The inevitable online class hit me last September.
Till then, I was working remotely for a project implementation agency of the Indian government. This was the case for most colleagues of mine since March 2020, when the national lockdown began. Remote working was not a major challenge as most of our workforce was dispersed across the country, working from field postings.
University was a different deal. Half an hour before the first seminar of my PhD, I was hastily picking the best-looking onions and beans for dinner. It was a rainy day; I struggled to close my umbrella and get into an auto-rickshaw (the three-wheeled, partly-open hiring vehicle ubiquitous to India) simultaneously. As I reached home, it was 10 minutes to class. I had set up a worktable with my laptop, screen, and study material. The laptop’s camera, though, looked into a shabby room with unfolded clothes, and books that were gathering dust. Horrified, I quickly rearranged the table to face an empty wall, and sat down for class.

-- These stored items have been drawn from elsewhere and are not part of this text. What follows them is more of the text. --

Estimates for ideal, clean interfaces

Nb5Ge3(110) [I4/mcm]/Zn(10-10) [P63/mmc] junction; estimated r²SCAN+rVV10; work of separation: 3.06 J/m^2
MoN(11-20) [P63mc]/Pt(111) [Fm-3m] junction; estimated r²SCAN+rVV10; work of separation: 3.89 J/m^2
LaGa2(10-12) [P6/mmm]/Cu3Sn(001) [Pmmn] junction; estimated r²SCAN+rVV10; work of separation: 1.98 J/m^2
LaNbO4(22-1) [C2/c]/ZnWO4(110) [P2/c] junction; estimated r²SCAN+rVV10; work of separation: 1.21 J/m^2
Ti2N(210) [P42/mnm]/NiSi2(110) [Fm-3m] junction; estimated r²SCAN+rVV10; work of separation: 3.28 J/m^2
Pd(110) [Fm-3m]/TiSi(110) [Pnma] junction; estimated r²SCAN+rVV10; work of separation: 3.94 J/m^2
Pm-3m LuMg(100) on Im-3 IrAs3(100); estimated r²SCAN+rVV10 (remark: this method failed a lab check: work of separation); work of separation: 3.79 J/m^2
Pm-3n Nb3Sn(100) on C2/m TaSb2(001); estimated r²SCAN+rVV10; work of separation: 3.41 J/m^2
Ru(0001) coating on sinoite-structured Si2N2O(110); estimated r²SCAN+rVV10 (remark: this method failed its lab check); work of separation: 2.14 J/m^2
Pm-3n W(111) on P63/mmc Pr(0001); estimated r²SCAN+rVV10; work of separation: 3.6 J/m^2
Pm-3n W(110) on Fm-3m Rb2Te(110); estimated r²SCAN+rVV10 (remark: this method failed a lab check: work of separation); work of separation: 1.08 J/m^2
R-3m CuRhO2(10-14) on F-43m SiC(110); estimated r²SCAN+rVV10; work of separation: 4.08 J/m^2
Co2FeGa(100) [Fm-3m]/Mn2Au(001) [I4/mmm] junction; estimated r²SCAN+rVV10; work of separation: 3.76 J/m^2
HfO2(001) [P42/nmc]/MgSiN2(010) [Pna21] junction; estimated r²SCAN+rVV10; work of separation: 3.05 J/m^2
Ta(110) [Im-3m]/SrH2(100) [Pnma] junction; estimated r²SCAN+rVV10 (remark: this method failed a lab check: work of separation); work of separation: 1.8 J/m^2
Nb(100) [Im-3m]/MgSe(100) [Fm-3m] junction; estimated r²SCAN+rVV10 (remark: this method failed a lab check: work of separation); work of separation: 1.73 J/m^2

Approximate values: calculated results with some random noise added.

For a system consisting of Sb in Al at 400 K, the approximate r2SCAN free energy of segregation to grain boundaries is about -0.85 eV.
[approximate r2SCAN] The free energy of segregation to grain boundaries for Hf in Ta at 800 K is -0.6 eV.
The approximate r2SCAN prediction for the free energy of segregation to grain boundaries of Au with Ta in solid solution (700 K) is about -0.3 eV.
The approximate r2SCAN prediction for the free energy of segregation to grain boundaries of the Zr impurity in HCP Co at T = 400 K is -0.44 eV.
Approximate r2SCAN puts the free energy of segregation to grain boundaries for Au with Ga in solid solution (650 K) at -0.22 eV.
The approximate r2SCAN result for the free energy of segregation to grain boundaries of Pt with S in solid solution (850 K) is about -1.00 eV.
Property: free energy of segregation to grain boundaries; system: Mo with Ti in solid solution (550 K); approximate r2SCAN value: 0.11 eV.
If you need the free energy of segregation to grain boundaries for Pd with O in solid solution (750 K), approximate r2SCAN gives -0.47 eV.
Checked the approximate r2SCAN free energy of segregation to grain boundaries for Al with Na in solid solution (400 K) and got about -0.76 eV.
With exchange and correlation described by approximate r2SCAN, the free energy of segregation to grain boundaries for Cu with Li in solid solution (800 K) is -0.07 eV.
Approximate r2SCAN | Br in Pt at 500 K | free energy of segregation to grain boundaries | -1.19 eV
Within approximate r2SCAN, the free energy of segregation to grain boundaries for Bi in Ag at 500 K comes to -0.38 eV.
For the free energy of segregation to grain boundaries for Br in Ag at 650 K, the approximate r2SCAN value is -0.42 eV.
For Ru with Au in solid solution (900 K), approximate r2SCAN gives the free energy of segregation to grain boundaries as about -0.74 eV.
For a system consisting of Sc in Ir at 750 K, the approximate r2SCAN free energy of segregation to grain boundaries is about -0.45 eV.
System: Ru in W at 700 K; functional: approximate r2SCAN; free energy of segregation to grain boundaries: about -1.49 eV.
In the case of Pt in Ir at 450 K, the free energy of segregation to grain boundaries from approximate r2SCAN is -0.33 eV.

Machine-learning estimates, not calculations

compound, symmetry, case, theory, remark, result
3C-silicon carbide, #216, complex of a N-on-Si substitution and a Cr interstitial defect (N_Si–Cr_i), ML-estimated HSE, shallow levels aren't counted, E(3+/2+) - E_VBM 0.3 eV
zinc-blende Si0.5Ge0.5, #216, "complex of a Ga-on-Si substitution and a Pt-on-Ge substitution (GaSi–PtGe), ordered alloy", ML-predicted HSE, -, complex binding energy (positive = bound) for Ga_Si[−] + Pt_Ge[0] ⇌ (Ga_Si–Pt_Ge)[−] 0.33 eV
tin dioxide, #136, "Br interstitial migration, rutile, charge state +3", ML-estimated r²SCAN, -, migration barrier 1.12 eV
alpha-alumina, #167, complex of a Lu-on-Al substitution and a C interstitial defect (Lu_Al–C_i), ML-estimated HSE, shallow levels aren't counted, E(4+/2+) - E_VBM 2.07 eV
InGaZnO4, P2/m, "Ba on Ga's site next to W on Ga's site, an ordered alloy", surrogate HSE, -, complex binding energy (positive = bound) for Ba_Ga[−] + W_Ga[2+] ⇌ (Ba_Ga–W_Ga)[+] 0.76 eV
bixbyite indium oxide, #206, complex of a F-on-O substitution and a P-on-O substitution (FO–PO), ML-predicted HSE, -, complex binding energy (positive = bound) for F_O[+] + P_O[−] ⇌ (F_O–P_O)[0] 0.65 eV
hafnium silicate, #141, "Mn interstitial migration, zircon-type, charge state +2", ML-r²SCAN, -, migration barrier 0.45 eV
low quartz (silica), -, complex of an Al-on-Si substitution and a N-on-O substitution (AlSi–NO), surrogate HSE, -, complex binding energy (positive = bound) for Fermi level at the valence band maximum 3.19 eV
ordered Hf0.5Zr0.5O2, #7, "complex of a Zn-on-Zr substitution and a Hf vacancy (ZnZr–VHf), ordered alloy", estimated HSE, shallow levels aren't counted, E(0/−) - E_VBM 1.31 eV
silicon-I, -, complex of a Cl interstitial defect and a Mn interstitial defect (Cl_i–Mn_i), ML-HSE, -, complex binding energy (positive = bound) for Cl_i[0] + Mn_i[0] ⇌ (Cl_i–Mn_i)[0] 1.31 eV
wurtzite AlN, P63mc, interstitial Fe next to interstitial H, estimated HSE, -, complex binding energy (positive = bound) for Fe_i[2+] + H_i[+] ⇌ (Fe_i–H_i)[3+] -0.89 eV
CuAu-I ordered In0.5Ga0.5As, -, "complex of a P-on-In substitution and an In vacancy (PIn–VIn), ordered alloy", ML-estimated HSE, -, complex binding energy (positive = bound) for neutral defects 1.86 eV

18 new PhD students slowly began making introductions, thanks to the course organiser, who divided us into smaller breakout groups to chat. There were people whose time-zone ranged from 2pm to 8pm; some people were away from home for the first time, and others couldn’t wait to get back to Edinburgh again (after an earlier stint during Master’s). Each week’s guest faculty would bring something new to discuss. The course organiser had a look at common research themes and created smaller channels to prompt informal academic exchanges. Lasting friendships were formed.
I realised, after an eventful semester, that I was as ‘present’ in this online semester as I ever was, if not more.